In Patricia A. McKillip's latest collection of stories, Dreams of Distant Shores, we encounter our fair share of so-called witches, mermaids, heroes, and heroines. We are, it would seem, on familiar ground, and so, perhaps, we may think we already know the shape these stories will take. We've seen it all before, haven't we? High fantasy has, over the last forty years, on occasion, run the risk of going the way of American fast food, of giving rise in its oft-epic success to a kind of monoculture—the latter producing endless fields of the same old boring potatoes, the former producing endless fields of the same old magical orphans.

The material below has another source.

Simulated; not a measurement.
{"formula": "CuFe2S4", "space_group": "R3m", "property": "orbital make-up of the electronic states", "method": {"name": "r²SCAN, with Löwdin's projections of the states", "program": "our DFT code", "known_error": "In our tests on 61 crystals, our DFT code and VASP agreed within 0.05 eV on a centre and 1 point on a share nine times in ten, but another choice of orbitals often changes a share by 10 to 60% of itself, and typically moves a centre by 0.1 eV, or by 0.3 for an early metal's d and 0.7 for a metal's p."}, "notes": ["Our DFT code projects the states on free atoms' orbitals, made orthogonal by Löwdin's method, and our own script averages over energy, so counts and shares are approximate.", "A shell's centre is the mean energy of the middle 80% of its filled states, over all its element's atoms, and its marks are the means around their 10% and 90% points. Its count includes its share of the bonds, so a formally empty shell has one too.", "Energies are from the valence-band top, and states are counted down to −12 eV, or −17 for S 3p. A shell may have gaps between its marks, so its centre is a mean and needn't be a level. Weight in a distant band can pull a mark far out, and the centre too.", "The shares of the highest filled and the lowest empty state are means over any states that are degenerate with them. Those within 0.3 eV can differ, since a flatter band nearby can outweigh that state.", "The rest of the states lies in shells that aren't named, such as most elements' outer s, or in no orbital, as between the atoms. Most metals' empty p shells aren't projected on, so their neighbours' counts and shares take in part of that weight.", "The remaining notes are on the crystal's structure and ground state.", "r²SCAN's large moments can open a gap in a chalcogenide or pnictide of Fe, Co or Ni that is really a metal, as FeSe is, though a real gap may also be over twice as wide.", "r²SCAN can choose the wrong magnetic order, or give one to a crystal that really has none."], "structure": {"cell": {"a": 6.756, "c": 16.516}, "sites": [["Cu", "3a", 0, 0, 0], ["Cu", "3a", 0, 0, 0.2498], ["Fe", "3a", 0, 0, 0.6143], ["Fe", "9b", 0.166, 0.834, 0.4578], ["S", "3a", 0, 0, 0.3841], ["S", "3a", 0, 0, 0.8641], ["S", "9b", 0.15, 0.85, 0.7077], ["S", "9b", 0.1768, 0.8232, 0.2008]], "relaxed_in": "r²SCAN", "starting_structure": "a calculated one from the Alexandria database"}, "values": {"filled_shells": {"Cu 3d": {"electrons_per_atom": 9.6, "centre_eV": -2.8, "lower_mark_eV": -4.7, "upper_mark_eV": -1.5}, "Fe 3d": {"electrons_per_atom": 6.5, "centre_eV": -2.84, "lower_mark_eV": -5.2, "upper_mark_eV": -0.7}, "S 3p": {"electrons_per_atom": 4.6, "centre_eV": -4.29, "lower_mark_eV": -6.5, "upper_mark_eV": -1.4}}, "shares_within_0.3_eV_of_the_valence_band_top_percent": {"S 3p": 45, "Fe 3d": 40, "Cu 3d": 11, "the rest": 4}, "shares_within_0.3_eV_of_the_conduction_band_bottom_percent": {"Fe 3d": 72, "S 3p": 21, "Cu 3d": 3, "the rest": 4}, "shares_of_the_highest_filled_state_percent": {"S 3p": 76, "Cu 3d": 21, "Fe 3d": 1, "the rest": 2}, "shares_of_the_lowest_empty_state_percent": {"Fe 3d": 65, "S 3p": 25, "Cu 3d": 2, "the rest": 8}}, "ground_state": {"method": "r²SCAN", "program": "our DFT code", "energy_above_hull_meV_per_atom": 88, "magnetic_order": "antiferromagnetic"}, "notes_on_the_results": {"notes": ["The remaining notes are on the crystal's structure and ground state.", "The crystal's relaxation began in space group Fd-3m with 14 atoms in the primitive cell, and didn't keep that symmetry.", "Against the structure on which the magnetic orders were first compared, the lowest one's relaxation shifts atoms by up to 0.13 Å."]}, "run_times": {"this_property": ["Our DFT code, r²SCAN single point with density of states (28 atoms, 5×5×5 k-mesh, 10×10×10 k-mesh for the density of states, spin-polarised): 3.0 min on 16 vCPUs (AMD EPYC)."]}}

McKillip, thankfully, while possessing the deepest reverence for the rules of high fantasy, also finds those rules rather boring and in constant need of breaking. As she says in her essay, "Writing High Fantasy," included at the close of this volume:
[W]e have all had it up to the proverbial 'here.' How many times can you repeat the same plot [...] how can [high fantasy] follow the rules of high fantasy and break them at the same time?

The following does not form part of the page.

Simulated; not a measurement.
{"formula": "Mo3FeNiN", "space_group": "P2_13", "property": "magnetocrystalline anisotropy and orbital moments", "method": {"name": "r²SCAN with spin–orbit coupling, by second variation with a local stand-in for r²SCAN's exchange–correlation kernel in the spins' response", "program": "dft", "known_error": "We haven't tested its orbital moments against measurements."}, "notes": ["Orbital moments are means over a site's atoms, within atomic spheres, in second variation, and positive where parallel to the atom's spin.", "The finest k-mesh has 128 points, with 164 empty bands and a smearing of 0.1 eV.", "The remaining notes are on the crystal's structure and ground state.", "r²SCAN can give a metal moments that are too large, or that the real one lacks, and can choose the wrong order."], "values": {"anisotropy_constant_MJ_per_m3": null, "spin_magnetisation_T": 0.44, "orbital_moments_μB": {"spins along a": {"Mo": -0.002, "Fe": 0.059, "Ni": 0.015}}}, "structure": {"cell": {"a": 6.667}, "sites": [["Mo", "12b", 0.0443, 0.1277, 0.7981], ["Fe", "4a", 0.1762, 0.1762, 0.1762], ["Ni", "4a", 0.5678, 0.5678, 0.5678], ["N", "4a", 0.8756, 0.8756, 0.8756]], "relaxed_in": "r²SCAN", "starting_structure": "a calculated one from the Materials Project"}, "ground_state": {"method": "r²SCAN", "program": "dft", "energy_above_hull_meV_per_atom": 20, "magnetic_order": "ferromagnetic"}, "notes_on_the_results": {"notes": ["Spin–orbit coupling is added to the collinear state by second variation. In r²SCAN the spin moments within atomic spheres are Mo −0.06, Fe 2.89, Ni 0.25 μB.", "The crystal and its order are cubic, so to second order in the coupling no direction is favoured. The fourth-order constant that is left isn't calculated. In a metal it is usually some hundredths of a MJ/m³, but can be much more where an atom has a large orbital moment."]}, "run_times": {"this_property": ["r²SCAN single point with force-theorem magnetic anisotropy (24 atoms, 128 k-points, spin-polarised): 59 s on 16 vCPUs (AMD EPYC)."]}}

And, so, we get stories here such as "Alien," in which we meditate more on the alienation of old age than the reality of little green men, or "The Gorgon in the Cupboard," which both invokes and reshapes the meaning, not to mention the face, of Medusa into something altogether more mysterious and lovely, an exploration of how our dreams might turn ourselves, and the world, to stone. As well, we have the glorious "Weird," in which we have a hero and a heroine and possibly the end of the world, though all very oddly arranged—the hero and heroine being regular sorts of people who bunker down in a strangely well-stocked bathroom, with towels and blankets and jars of Kalamata olives and plates of mushroom Brie, seeking shelter from the unnamed vaguely apocalyptic rattle that crashes in the streets and thumps over their heads and bangs on the door and lurches under their feet. The hero pushes our heroine to share a story, not simply silly (say, an alien abduction) or imagined (say, a pair of zombie slippers) or which may have happened to someone else (perhaps a shoe landing in a cousin's wedding cake), but one both true and weird and which truly happened to her. After a few failures of imagination and memory, our heroine succeeds, and it becomes clear the tale she tells isn't simply about her, but also, somehow, about everyone and everything, her and him and the end of the world besides. And there, in that neat little synecdochal twist, McKillip deftly arrives, perhaps, at the purpose of all fantasy: to find some universal truth in the truly and particularly weird.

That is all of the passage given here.